By some point on Wednesday, or perhaps a day or two after that, we ought to know whether Harris or Trump has won enough electoral votes to become the next president. Eventually — although this might take longer — we will also find out whether their party will control one or both houses of Congress. Of the states that are likely to report results fairly rapidly, Georgia, North Carolina and Michigan will be seen as leading indicators. If Harris wins two of those three, Democrats will begin celebrating, and Trump's team will begin filing unwinnable lawsuits and staging potentially ugly protests. If Trump wins all three, Democrats will begin to adjust their horizons to Trump 2.0 and MAGA loyalists can begin drafting thousands of termination letters to "deep state" civil servants.
Republicans are clearly favored to win a majority in the U.S. Senate, although upsets in Florida, Texas or Nebraska could change that. Democrats probably have a minor statistical advantage in the House, but it could take at least a week before all those races are decided. Where America is heading after we know who the winners and losers are — and whether we can agree on that question — is anyone's guess. But the part that's a lot harder to understand is how we got here.
While the historical precedents aren't the real story, they are striking enough. Trump is trying to become the second president in American history to serve non-consecutive terms (joining the illustrious Grover Cleveland). Harris is the first non-incumbent major-party nominee in 56 years to be chosen without running in the primaries. The last such example was Hubert Humphrey in 1968, also a sitting vice president nominated at a Chicago convention after the incumbent was forced from the race. (Democrats hope to avoid any further parallels.)

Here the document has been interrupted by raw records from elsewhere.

{"compound": "Gd2Bi2S3O3", "space_group": "Cm", "method": "HSE06", "largest spin moment on one atom [μB]": 6.846}
{"compound": "(0 1 0)-oriented Ga3NP2 surface", "space_group": "Imm2", "system": "21.9 Å thin film", "method": "HSE06", "mean distance to the nearest neighbour [Å]": 2.099, "distance between the film's outermost nuclei [Å]": 20.51, "shortest distance between two atoms [Å]": 1.932}
{"compound": "ε-Fe5Al8", "system": "Fe-site Ru (13-fold site), on 1 of 10 sublattice sites", "method": "MS1", "density of states within about 0.4 eV of the Fermi level [states/eV per atom]": 0.345, "spin polarisation near the Fermi level [%]": -34.56, "net spin moment of the cell [μB]": 16, "largest spin moment on one atom [μB]": 2.355}
{"compound": "(1 0 0)-oriented Ti2BN surface", "space_group": "Cmcm", "system": "6.2 Å thin film", "method": "PBEsol", "work function [eV]": 3.78}
{"compound": "RhAl6Ge2", "space_group": "P-62m", "method": "PET-OMat-S (machine-learned potential)", "remark": "without LO-TO splitting", "highest zone-center phonon frequency [cm⁻¹]": 322}
{"compound": "(1 0 0)-oriented Y8Ag2Ga surface", "space_group": "C2/m", "system": "8.4 Å thin film", "method": "r²SCAN", "mean distance to the nearest neighbour [Å]": 2.934, "distance between the film's outermost nuclei [Å]": 6.424, "shortest distance between two atoms [Å]": 2.776}
{"compound": "(11-20)-oriented LaYP2 surface", "space_group": "R-3m", "system": "10.2 Å thin film", "method": "r²SCAN", "mean distance to the nearest neighbour [Å]": 2.826, "distance between the film's outermost nuclei [Å]": 8.271, "shortest distance between two atoms [Å]": 2.716}
{"compound": "La8Ir3PdAu4", "space_group": "R-3m", "method": "vdW-DF-C09", "density of states within about 0.4 eV of the Fermi level [states/eV per atom]": 0.567}
{"compound": "Ca3La4", "space_group": "I4/mmm", "method": "r²SCAN", "lattice constant a [Å]": 3.813, "lattice constant c [Å]": 38.45, "density [g/cm³]": 4.014, "mean distance to the nearest neighbour [Å]": 3.710, "shortest distance between two atoms [Å]": 3.632}
{"compound": "BaPd4B", "space_group": "Pnma", "method": "PBEsol", "formation energy [eV per atom]": -0.51}
{"compound": "YCoC", "space_group": "P4_2/mmc", "system": "C-site B, on 1 of 8 sublattice sites", "method": "r²SCAN", "density of states within about 0.4 eV of the Fermi level [states/eV per atom]": 0.430, "spin polarisation near the Fermi level [%]": -16.45, "net spin moment of the cell [μB]": 9.276, "largest spin moment on one atom [μB]": 1.348}
{"compound": "La2CoSi", "space_group": "R3m", "method": "LDA", "remark": "doubtful: it includes the strain energy of another functional's geometry", "formation energy [eV per atom]": -0.45}
{"compound": "ZrTi2V2N5", "space_group": "I4/mmm", "method": "MACE-MPA-0 (machine-learned potential)", "formation energy [eV per atom]": -1.44}
{"compound": "DyTi2Ga4", "space_group": "I4/mmm", "method": "BEEF-vdW", "net magnetic moment [μB per atom]": 0.64}
{"compound": "PbCd3S4", "space_group": "Pm", "system": "neutral Pb vacancy defect, 32-atom cell, μ_i = μ_i(pure element)", "method": "HSE06", "formation energy [eV]": 1.78}
{"compound": "monoclinic BaIrO3", "space_group": "C2/m", "system": "Cu substituting for Ir (site 2 of 4), 1 in 6", "method": "r²SCAN", "substitution energy [eV]": 0.30}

Where are we on Election Day 2024? Nobody knows anything, in the famous maxim of Hollywood screenwriter William Goldman. These days there's no such thing as "insider" knowledge that isn't immediately dispensed to millions of people on social media and then distorted into false certainty. It's impossible for anyone to tell which surveys of public opinion are governed by rigorous methodology and which are conjured up by some hyper-partisan mini-Oz, tweeting from the proverbial basement.
Will a tide of resentful, low-propensity voters, understandably alienated from the undemocratic status quo and eager to punish the so-called elites, deliver a death-blow to democracy ? Will American women, united as never before by the overt misogyny and sexism of the MAGA movement and its evangelical allies , create an unexpected blue wave? There are other possibilities, to be sure, including the "anti-anti-Trump" galaxy-brain theory that a Trump win is better for Democrats and the left — because it would supposedly guarantee a major pushback in the 2026 midterms, followed by the first Trump-free presidential election in what seems like a lifetime. Count on just one certainty: This election's results, and its lingering effects, will not quite be like anyone expects.
Democrats have successfully framed this election as a contest between normal and "weird," to recycle the cringeworthy epithet from the Harris-Walz peak of early September. But have they successfully convinced American voters which of those things they want? Let's find out.